This all quite effectively lulls us into a false sense of security. Varda knows quite well what she’s doing. As an audience, we want to believe this is what life is like, but we are privy to a movie and so something must change…If there is a source of drama, it’s when the man starts to flirt with a local telephone operator Emilie (Marie-France Boyer). Even this tête-à-tête is light and affable. They feel innocent enough. Hardly prepared to wreck a home.
His wife and his lover aren’t mirror images exactly — they look different — but Varda does very little to distinguish their visible traits (ie. blonde vs. brunette or juxtaposed costuming choices). They’re both pretty young blondes, affable, draped in bright colors. It feels like a curious coincidence until it builds into something more.
This trifling love affair morphs into exactly the kind of circumstances the exterior does its best to dispel. Surely infidelity does not have license to break into such reverie and tear a family apart. This does not fit with the perfect marital equation or the glorious mise en scene.
So we begin to discover a kind of perturbing even disheartening dissonance about the picture as it continues to break with reality. It builds and begins to ambush us with new contradictions.
Here is a man deliriously happy, both with his wife and then with another woman. He assures his new love, “I have enough joy for both of you. Happiness works by addition.” Then when he cordially breaks it to his wife he says, It’s as if he has 10 arms to love her and he has extra arms (to love someone else).
It doesn’t matter how emphatically or candidly he says those words. They come off poorly. Even as he continues to live in his rapturous dream world without consequence, for the first time the words ring out in the landscape with an inherent hollowness.
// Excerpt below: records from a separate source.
# Learned estimates of DFT results for materials that may not exist (not simulated directly)

When the K3SiF7(102) surface (space group P4/mbm) is calculated with ML-r²SCAN+rVV10, the ionization energy is 6.6 eV.

When the (001) surface of Cs2PuO2Br4 (space group P21/c) is calculated with ML-r²SCAN+U+rVV10, the ionization energy is 6.4 eV.

When the lithium strontium orthosilicate(010) surface (space group Pc) is calculated with ML-r²SCAN+rVV10, the ionization energy is 5.2 eV.

We ran ML-r²SCAN+U+rVV10 on the Ca2VCl6(100) surface (space group C2/m) and found that its ionization energy is 6.0 eV.

We ran ML-r²SCAN+U on the BaMn(AsO4)2(11-2) surface (space group C2/m) and found that its ionization energy is 7.5 eV.

We ran ML-r²SCAN+rVV10 on the InAlSe3S2(312) surface (space group Cc) and found that its ionization energy is 5.8 eV.

We ran ML-r2SCAN meta-GGA on the (100) surface of BCoO3 (space group Pnma) and found that its ionization energy is 7.1 eV.

When the (001) surface of PbBi6O12 (space group P-1) is calculated with ML-r2SCAN meta-GGA, the ionization energy is 5.3 eV.

We ran ML-r2SCAN meta-GGA on the (10-14) surface of NaSr4YIr2O12 (space group R-3m) and found that its ionization energy is 4.8 eV.

When the Cr3Mo2O12(100) surface (space group Pbcn) is calculated with ML-r2SCAN meta-GGA, the ionization energy is 7.6 eV.

When the (100) surface of Ca2Mg2Hf3ZrO12 (space group P41) is calculated with ML-r2SCAN meta-GGA, the ionization energy is 5.2 eV.

When the (101) surface of Y2Si2O7 (space group P21/c) is calculated with ML-r2SCAN meta-GGA, the ionization energy is 6.2 eV.

When the Sr5Zn4B6O18(0001) surface (space group R3) is calculated with ML-r²SCAN+rVV10, the ionization energy is 5.1 eV.

When the (101) surface of Sm2S3 (space group P21/m) is calculated with ML-r2SCAN meta-GGA (remark: 4f levels left out), the ionization energy is 6.3 eV.

When the Ce2MnO4(100) surface (space group Fd-3m) is calculated with ML-r²SCAN+U, the ionization energy is 2.7 eV.

When the BiScPtS3(001) surface (space group P212121) is calculated with ML-r²SCAN+rVV10, the ionization energy is 5.3 eV.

Formula & Space group & Theory & Density of states at the Fermi level [per eV per atom] \\
\hline
La3As4 & Fdd2 & ML-r2SCAN+rVV10 & 0.346 \\
orthorhombic Y4Ti2Al6InNi8 & Amm2 & ML-DFT (r2SCAN) & 0.563 \\
GaNi7Bi6Te2PtRh2 & I4mm & ML-DFT (r2SCAN) & 0.536 \\
hexagonal Mo4PdAu & P63/mmc & ML-DFT (r2SCAN) & 0.75 \\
# Output of a DFT surrogate

Calculations on GdNi4As2 (space group P42/mnm) with ML-DFT-r2SCAN yield a phonon-limited resistivity at 300 K of 41.4 μΩ cm.
Calculations on Si0.73Al0.27O1.573N0.194 glass with an ML model of a learned potential yield a density of 2.43 g/cm³.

| crystal | space group | case | functional | result |
|---|---|---|---|---|
| cubic iridium | No. 225 | tin dissolved at low concentration | ML-r2SCAN meta-GGA | heat of solution from its element 0.57 eV |
| KI(100)/SnO2(110) heterointerface | - | - | ML-r2SCAN+rVV10 with HSE06 band edges | valence offset (film less substrate) 1.39 eV |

The (001) surface of Ga₃MnO₆ [P1̄, no. 2] was studied in ML-r2SCAN, where its valence band maximum below the vacuum level equals 5.92 eV.

R-3m KLaO2(0001) on Fddd SrN6(001) was studied in ML-r²SCAN+rVV10 with HSE06 band edges, where its ΔE_v (KLaO₂ relative to SrN₆) equals 3.76 eV.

amorphous gallium-silicon-arsenic-selenium (10 at.% Ga, 8 at.% Si, 37 at.% As and 45 at.% Se); an ML model of a learned potential; mass density: 4.20 g cm⁻³
Al<sub>2</sub>Zr<sub>5</sub> (C222); ML-G0W0 with spin-orbit coupling; estimated E<sub>gap</sub>: 0.59 eV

Neural-network predictions for known or invented materials (not simulated directly).

We ran ML-r2SCAN meta-GGA on Co₉₃Y₇ metallic glass (remark: a learned potential made the glass) and found that its mass density ρ_m is 8.33 g/cm³.
We ran ML-r2SCAN+rVV10 with HSE06 band edges on the CoGe₂ (110)/Mg₂Ge (111) contact (remark: this method failed a lab check) and found that its electron injection barrier is 0.18 eV.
Estimates, from a fitted model

# ML-estimated fundamental band gap [eV]; ML-estimated formation energy [eV/atom]; ML-estimated thermal conductivity [W/(m K)]; ML-estimated bulk modulus [GPa]; ML-estimated atomic volume [Å^3]
Cs2Ag0.85Li0.15YBr6: 4.42 -1.93 0.35 19.5 35
ZnAg2GeSe4: 1.61 -0.39 0.59 51 24
lithium gallium aluminum oxide LiGa0.95Al0.05O2: 5.60 -2.38 11 91 10.8
Na6Sn1.92Pd0.08O7 (C2/c): 2.99 -1.85 4.0 66 13.3
Sr2SnSe2S1.92Te0.08 (P21/m): 2.04 -1.56 0.9 36.1 28
AgNaHgTeSe4: 1.42 -0.33 0.43 27.5 27
Rb3AlB2N4: 3.35 -0.93 2.2 49.0 17.5
Ag6VS5Br: 1.29 -0.35 0.27 46.0 21
MnSe0.9S0.1 (P63mc): 3.00 -0.84 2.5 51 24
Bi2S2.31Te0.69 (R-3m): 0.39 -0.28 0.9 40.6 28
In0.03TePb0.97: 0.34 -0.36 1.8 40.4 33
yttrium scandium telluride Y0.5Sc1.5Te3: 0.46 -1.45 1.2 44.1 29
InP0.6Sb0.4: 0.60 -0.25 6.9 60 29
Ba3Er2(SbS4)4: 2.09 -1.18 0.74 32.0 26
magnesium cadmium telluride Mg0.04Cd0.96Te: 1.60 -0.53 3.0 41.2 33
europium samarium cobalt oxide EuSmCoO3: 1.09 -2.85 2.3 112 14.2
Y0.8Dy2.2Al0.5SiSe7: 1.86 -1.61 0.73 62 24
Cs4Ni3Bi2S8: 1.13 -0.82 0.77 21.3 29
Rb0.8Na0.2PrS2: 3.44 -2.07 1.6 41.2 29
Ba2Ni(HSeO3)2(SeO3)2: 3.96 -1.56 1.5 40.8 14.6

It’s yet another signal of paradise lost. We have hit upon a point of no return.
Le Bonheur is devastating in a manner that I never would have imagined. Because Varda finally does allow the film’s glorious bliss to crack even if the tone and coloring never waver or fade. The way the young carpenter relives one horrifying moment over and over again in front of the camera feels reminiscent of C.S. Lewis when he wrote about grief and how “The same leg is cut off time after time.”
However, now we have a suspicion of where it might go. The final few minutes of Le Bonheur are not a total surprise; they do feel like a shocking betrayal of our initial assumptions. This is not a criticism; it simply shows how effectively the movie evolves over time while maintaining a certain surface-level palatability. It’s ceaselessly beautiful to look at even as the currents turn.
Whatever its reputation, Le Bonheur feels commensurate with some of the most unnerving psychological horror films and thrillers I’ve seen through the ages. I think of the uneasy denouement of Gone Girl or the unsettling conspiracies in Rosemary’s Baby or Get Out. The curious part is how the perpetrators have no idea what they have done. It’s not a film of premeditated plots, more “happy” accidents, and this in itself is terrifying.
Because we have the same set dressings, the same motifs — almost everything feels the same — but we have an entirely different context. If we’ve settled back into a comforting equilibrium, then something almost imperceptible grates at us. Something has soured with the happiness set before us. It establishes a level of disquietude I won’t forget for some time. Surely something is not right here. I leave it to each viewer to reconcile it for themselves.